Description
The IC 24 (also stylized as IC-24 or IC24) is a Caribbean one-design keelboat developed in 2000 in St. Thomas, US Virgin Islands, by Chris Rosenberg in collaboration with local sailor and boat builder Morgan Avery (and his father Dick Avery). It originated from the need for an affordable, comfortable "open cockpit" racer/day sailor suited to inter-club racing, series events, and casual daysailing in the islands. Rather than a new-from-scratch build, it's a conversion/modification of an existing J/24 hull: the cabin top and original cockpit are removed (often using cutting tools), replaced with a spacious, ergonomic open cockpit (no hiking required, seats 4–5 comfortably), a larger/more controllable rudder, and minor adjustments for better handling—retaining the proven J/24 hull, keel (fin with bulb), and spade rudder base for excellent performance while addressing the J/24's cramped, wet interior complaints. Construction involves fiberglass (from the donor J/24) with the new deck/cockpit built to strict class rules (e.g., deck conversion weight 250–260 lbs, specific bulkhead attachments). It's praised as responsive, stable, and fun—described as "the best idea since aerosol pancake mix"—with strong fleets in the USVI (St.
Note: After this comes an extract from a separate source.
0.0105, 0.2465, 0.9464], ["O", 0.9463, 0.4296, 0.7319], ["O", 0.5116, 0.0619, 0.5834], ["Ga", 0.108, 0.1429, 0.9217], ["O", 0.6414, 0.2122, 0.6188], ["O", 0.9891, 0.1869, 0.7524], ["Ga", 0.1748, 0.4542, 0.6669], ["Ga", 0.5112, 0.1235, 0.6332], ["Ga", 0.6524, 0.2431, 0.9214], ["O", 0.1035, 0.0679, 0.467], ["N", 0.7966, 0.2426, 0.5344], ["Ga", 0.3719, 0.2135, 0.9239], ["Ga", 0.5974, 0.9614, 0.5516], ["N", 0.8985, 0.3281, 0.4538], ["Ga", 0.1037, 0.3754, 0.8103], ["Ga", 0.4502, 0.7644, 0.7085], ["O", 0.7653, 0.0743, 0.7456], ["Ga", 0.1428, 0.3899, 0.5085], ["O", 0.9756, 0.4839, 0.904], ["O", 0.3687, 0.3049, 0.9694], ["Ga", 0.3094, 0.9339, 0.9343], ["Ga", 0.5321, 0.5857, 0.8495], ["O", 0.9558, 0.4963, 0.6391], ["Ga", 0.0616, 0.3088, 0.734], ["O", 0.7771, 0.6386, 0.6011], ["Ga", 0.3803, 0.3956, 0.4673], ["O", 0.5989, 0.798, 0.509], ["Ga", 0.6909, 0.668, 0.7323], ["O", 0.4357, 0.2539, 0.4717], ["Ga", 0.6454, 0.3572, 0.7916], ["O", 0.4607, 0.9599, 0.5219], ["Ga", 0.9703, 0.5595, 0.859], ["Ga", 0.3272, 0.6245, 0.6437], ["O", 0.067, 0.5148, 0.4824], ["Ga", 0.7565, 0.5152, 0.5689], ["O", 0.1828, 0.0223, 0.9514], ["Ga", 0.3454, 0.5939, 0.5002], ["Ga", 0.5064, 0.4812, 0.7169], ["O", 0.8203, 0.8298, 0.7978], ["N", 0.5813, 0.4405, 0.8322], ["O", 0.6107, 0.8405, 0.5869], ["Ga", 0.4922, 0.301, 0.8454], ["Ga", 0.7459, 0.8042, 0.4903], ["O", 0.898, 0.0979, 0.4733], ["O", 0.7685, 0.3415, 0.9028], ["Ga", 0.2579, 0.228, 0.6052], ["Ga", 0.2417, 0.5743, 0.8418], ["Ga", 0.6894, 0.3404, 0.6515], ["O", 0.0209, 0.7953, 0.6801], ["Ga", 0.8408, 0.0413, 0.9036], ["O", 0.2682, 0.7831, 0.9176], ["Ga", 0.0431, 0.0108, 0.6042], ["Ga", 0.4428, 0.816, 0.4981], ["Ga", 0.6331, 0.7062, 0.9109], ["O", 0.4327, 0.4347, 0.5848], ["O", 0.3767, 0.4389, 0.7436], ["O", 0.9159, 0.9016, 0.6038], ["Ga", 0.0156, 0.2125, 0.4699], ["N", 0.6165, 0.1307, 0.9636], ["O", 0.7981, 0.3362, 0.7829], ["N", 0.2341, 0.2073, 0.9007], ["O", 0.1693, 0.6026, 0.6386], ["N", 0.3004, 0.4318, 0.513], ["O", 0.9833, 0.0983, 0.891], ["O", 0.6146, 0.2268, 0.8197], ["O", 0.3588, 0.894, 0.9828], ["O", 0.3347, 0.4764, 0.6651], ["O", 0.768, 0.7, 0.6827], ["Ga", 0.0564, 0.1925, 0.6496], ["N", 0.5771, 0.1102, 0.6866], ["Ga", 0.82, 0.5907, 0.6481], ["O", 0.7707, 0.4653, 0.6746], ["O", 0.6823, 0.8302, 0.7352], ["O", 0.8501, 0.1285, 0.8209], ["Ga", 0.7405, 0.1026, 0.6928], ["Ga", 0.7789, 0.6777, 0.8213], ["O", 0.8535, 0.8976, 0.8801], ["Ga", 0.9124, 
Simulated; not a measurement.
{"formula": "Mg5Au4Zn2", "space_group": "C2/m", "property": "relaxed structure and formation energy", "method": {"name": "r²SCAN", "program": "our DFT code", "known_error": "On alloys and other crystals with few anions or none in our tests, it missed measured formation enthalpies by 0.05 eV per atom and volumes by 1.5% on average. Its competing phases and elements may have used any of our builds. Put on one zero, their energies agreed within 0.13 meV per atom in nine of ten, but about one magnetic run in fifty ended in another state."}, "notes": ["A learned potential took the relaxation's first steps, and DFT finished it. No distortion of lower symmetry was looked for, except any that an order of spins or orbitals brings, so the crystal may be unstable against one.", "The values with spin–orbit coupling rest on a further run, with no atom moved. All the others leave it out. In our tests on six compounds, our DFT code and VASP differed by 0.01 eV per atom on average in the coupling's effect on the formation energy.", "The hull is built from a list of measured and predicted phases of these elements, in the same method. Most of those were relaxed by a learned potential and then loosely by DFT, which in a few left the potential's cell as it was.", "In our tests the cohesive energies of 22 transition metals missed by 0.4 eV per atom on average, and a compound carries its elements' errors in proportion.", "The states at the Fermi level are averaged over about 0.1 eV.", "A label such as Mg1 counts that element's sites, in the structure's order.", "The formation energy is relative to hcp Mg, fcc Au and hcp Zn.", "Our list of phases has no other structure of this formula, so none was compared."], "values": {"formation_energy_eV_per_atom": -0.399, "energy_above_hull_meV_per_atom": 89, "cohesive_energy_eV_per_atom": 2.69, "band_gap_eV": 0.0, "states_at_fermi_level_per_eV_per_atom": 0.23, "unenhanced_sommerfeld_coefficient_mJ_per_K2_per_mol_of_atoms": 0.54, "density_g_per_cm3": 9.0, "volume_Å3_per_atom": 17.45, "magnetic_order": "none", "formation_energy_with_spin_orbit_eV_per_atom": -0.412, "band_gap_with_spin_orbit_eV": 0.0, "states_at_fermi_level_with_spin_orbit_per_eV_per_atom": 0.23, "dimensions_of_bonding": 3, "is_polar": false, "nearest_neighbours_Å": {"Au–Zn": 2.62, "Mg–Au": 2.77}, "neighbours": {"Mg1": "6 Au (2 at 2.80 and 4 at 2.89 Å), 2 Zn at 2.94 Å and 6 Mg (2 at 3.12 and 4 at 3.26 Å)", "Mg2": "5 Au (2 at 2.77, 2 at 2.80 and 1 at 3.15 Å), 6 Mg at 2.94 to 3.26 Å and 1 Zn at 3.11 Å", "Mg3": "5 Au (1 at 2.78, 3 at 2.81 and 1 at 2.96 Å), 3 Zn (2 at 2.83 and 1 at 2.95 Å) and 4 Mg (1 at 2.97, 1 at 3.07 and 2 at 3.23 Å)", "Au1": "2 Zn at 2.62 and 2.99 Å, 7 Mg at 2.78 to 3.15 Å and 1 Au at 2.90 Å", "Au2": "2 Zn at 2.72 Å, 6 Mg at 2.77 to 2.96 Å and 4 Au (1 at 2.90, 1 at 3.28 and 2 at 3.37 Å)", "Zn": "4 Au (1 at 2.62, 2 at 2.72 and 1 at 2.99 Å), 1 Zn at 2.68 Å and 5 Mg at 2.83 to 3.11 Å"}, "lowest_mixture_of_other_formulas": [{"formula": "MgAu", "space_group": "Pm-3m", "share_of_atoms": 0.515, "formation_energy_eV_per_atom": -0.61, "structure_is_from": "the Materials Project"}, {"formula": "Mg2AuZn3", "space_group": "R-3m", "share_of_atoms": 0.364, "formation_energy_eV_per_atom": -0.299, "structure_is_by_analogy": true}, {"formula": "Mg5Au3", "space_group": "I4/mcm", "share_of_atoms": 0.121, "formation_energy_eV_per_atom": -0.542, "structure_is_from": "Alexandria"}], "energy_above_that_mixture_meV_per_atom": 89}, "structure": {"cell": {"a": 10.29, "b": 4.756, "c": 7.846, "beta": 90.65}, "sites": [["Mg", "2a", 0, 0, 0], ["Mg", "4i", 0.2958, 0, 0.0929], ["Mg", "4i", 0.3527, 0, 0.4652], ["Au", "4i", 0.1704, 0, 0.7245], ["Au", "4i", 0.4466, 0, 0.8025], ["Zn", "4i", 0.0763, 0, 0.3625]], "relaxed_in": "r²SCAN", "before_relaxation": {"source": "a calculated one from the Alexandria database", "space_group": "C2/m", "cell": {"a": 10.45, "b": 4.794, "c": 7.923, "beta": 91.12}, "sites": [["Mg", "2a", 0, 0, 0], ["Mg", "4i", 0.2966, 0, 0.0903], ["Mg", "4i", 0.3522, 0, 0.4646], ["Au", "4i", 0.1721, 0, 0.7275], ["Au", "4i", 0.4478, 0, 0.802], ["Zn", "4i", 0.0768, 0, 0.3636]]}}, "notes_on_the_results": {"notes": ["No lower state came from starting with parallel spins."]}, "run_times": {"relaxation_and_ground_state": ["The learned potential PET-MAD, first guess at the structure, which DFT may not use (11 atoms): 16 s on 4 vCPUs (AMD EPYC).", "Our DFT code, r²SCAN single point, 2 runs (11 atoms): 18 s (200 k-points, light settings) and 23 s (60 k-points, spin-polarised) on 4 vCPUs (Intel Xeon).", "Our DFT code, r²SCAN single point, 3 runs (11 atoms): from 10 s to 23 s (both of those: 200 k-points, spin-polarised, light settings) on 16 vCPUs (Intel Xeon), summing to 51 s.", "Our DFT code, r²SCAN relaxation, 2 runs (11 atoms, 5 steps): 19 s (240 k-points) and 21 s (480 k-points) on 16 vCPUs (Intel Xeon).", "Our DFT code, r²SCAN single point with band energies (11 atoms, 240 k-points, bands at 343 k-points): 28 s on 16 vCPUs (Intel Xeon).", "Our DFT code, r²SCAN single point with density of states (11 atoms, 108 k-points, 864-point k-mesh for the density of states): 13 s on 16 vCPUs (Intel Xeon).", "Our DFT code, r²SCAN+SOC single point with density of states (11 atoms, 108 k-points, 864-point k-mesh for the density of states): 43 s on 16 vCPUs (Intel Xeon).", "Together these used 50 vCPU-minutes."]}}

Thomas Sailing Center), BVI, and some US mainland clubs; it's a "Caribbean phenomenon" for no-hike racing and easy short-handed sailing, with auxiliary outboard power common.
Quantity built is not a traditional production run (no single factory builder like J Boats), but rather a conversion class—dozens of hulls converted over the years (estimates suggest 50+ active/known examples, primarily in the Caribbean, with some new "from-donor" builds following class specs).